Rainbow flags and corsages were waving high in front of the Stonewall Inn in Greenwich Village last night. There’s much to celebrate about the 9th Circuit’s ruling issued yesterday confirming the lower court finding that Proposition 8 was unconstitutional. As I noted yesterday and Nan Hunter pointed out as well in her reading of the opinion, the reasoning used by the court minimizes the likelihood that the Supreme Court will take it up on appeal.
But what’s even more interesting about the opinion, now that I’ve had overnight to think about it, is the degree to which the 9th Circuit’s ruling amounts to a pretty definitive slap down of the Boies and Olson strategy in litigating the case. Recall that one of the main approaches taken at the trial by the so-called “dream team” was to paint a picture of marriage as the most sacred, revered, mature form of adult coupling, thus denying access to marriage for same-sex couples is a constitutional injury because of the fundamental-ness and sacredness of marriage.
Instead, the reasoning used in Judge Stephen R. Reinhardt’s opinion marks a triumph for the fabulous and smart Therese Stewart, the lawyer in the San Francisco City Attorney’s office who has shined time and again in oral argument and in briefs filed in the marriage equality litigation in California.
Judge Reinhardt chose Stewart’s argument, not that of Boies and Olson, as the ground on which to base the affirmance of Judge Walker’s lower court opinion. Indeed, he even said so explicitly on page 33 of the opinion. Her argument was that the wrong of Proposition 8 lie in how “it singles out same-sex couples for unequal treatment by taking away from them alone the right to marry, and this action amounts to a distinct constitutional violation because the Equal Protection Clause protects minority groups from being targeted for the deprivation of an existing right without a legitimate reason.”
The case, in Stewart’s and the 9th Circuit’s view, turned on the fact that Prop 8 withdrew from same-sex couples a right that California had already granted them.
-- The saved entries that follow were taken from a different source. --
Crystal & Space group & Theory & Bulk elastic modulus [GPa] \\
\hline
tetragonal Ba$_3$SrIn$_4$P$_4$ & I4mm & PBEsol & 36 \\
trigonal dihafnium nitride & P$\bar{3}$m1 & PET-OMAD-S (machine-learned potential) & 169 \\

monoclinic TiN4O12 (P21/c) | r2SCAN+rVV10 | net magnetic moment μ: 0.00 μB per atom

Q: What does PET-MAD-S 1.6 (machine-learned potential) give for Ir3PtAl4 (space group P4/mmm)?
A: The incompressibility is 191 GPa.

AM05 run on Cd₆S₅Se [P2/m, monoclinic], bromine substituting for sulfur (site 3 of 3), 1 out of 10 (remark: doubtful: it includes the strain energy of another functional's geometry) finished: ΔE_sub = -0.4 eV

This creates a different constitutional injury than refusing to grant the right in the first place. In the court’s words, the problem under this framing is “the targeted exclusion of a group of citizens from a right or benefit that they had enjoyed on equal terms with all other citizens.”
The wisdom of this approach, to my mind, is that the constitutional problem turns on the withdrawal of the right, not on the sanctity or fundamental-ness of the right withdrawn.
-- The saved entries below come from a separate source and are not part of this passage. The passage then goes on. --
Compound	Space group	System	Theory	Remark	V/N [A^3/atom]	experiment
Na4Cr3Mn3O12	F222	-	PBE+U	-	11	-
Fe3O4	Fd-3m	(110) plane strained biaxially by -1.6%	PET-OMat-S (machine-learned potential)	not the ground state	11	unstrained Fe3O4 (Fd-3m): volume 10.56 Å³/atom (diffraction)
hexagonal diamond Sn	-	-	GFN1-xTB (tight binding)	-	35	Sn (I41/amd): volume 27.05 Å³/atom (diffraction)
GaAl5As6	Pm	-	GFN1-xTB (tight binding)	-	22	-
double perovskite Ba2NaReO6	-	-	PBE	-	15	volume 14.18 Å³/atom (diffraction)
RbNbNCl	P-6m2	-	PBEsol	-	17	-
InSnTe2	P4/mmm	-	TPSS	-	32	-
ZrO2	C2/m	-	LDA	-	14	ZrO2 (P21/c): volume 11.74 Å³/atom (diffraction)
CdHfO3	Pnma	-	PBEsol	doubtful	12	-
Mg4SeTe3	P-4m2	(100) plane strained biaxially by -0.75%	PBEsol	-	31	-
PdNiSn2	P21/m	-	PBE	-	19	-
MgCd2Zn3O6	P3m1	-	LDA	-	13	-
TiSSe	P3m1	-	LDA	-	19	-
MgHgF3	Pm-3m	-	r2SCAN	-	13	-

Reinhardt is clear about this: “The constitutional injury … has little to do with the substance of the right or benefit from which a group is excluded, and much to do with the act of exclusion itself.”
What’s wonderful about this approach is that it not only minimizes the likelihood of Supreme Court review, but it avoids the kind of sermonizing about the sanctity of the marital relation that characterized Olson and Boies’ approach as well as that of a number of courts that have addressed the marriage equality issue. The court can find a constitutional problem with Prop 8 while remaining agnostic on the question of marriage and on the question of whether the state should be in the marriage business at all. In this respect, the 9th Circuit and Stewart figure marriage as akin to any other state licensing regime: you may not have a constitutional right to the license in the first place (such as a fishing license), but once you start issuing the licenses you can’t then target a particular group, such as catholics, Romanians, or gay people, and take away their right to the license.
I’ve railed on in other places (here, here, and here for starters) about the difference between the fundamental rights argument and the “marriage as license” approach, clearly preferring the latter. I’m thrilled that the 9th Circuit’s opinion in Perry has joined the less moralistic side of the argument, rejecting the tactic taken by Boies and Olson at trial.
Let’s hope that if and when the case is appealed, wiser minds let Terry Stewart take the lead in framing the question on appeal.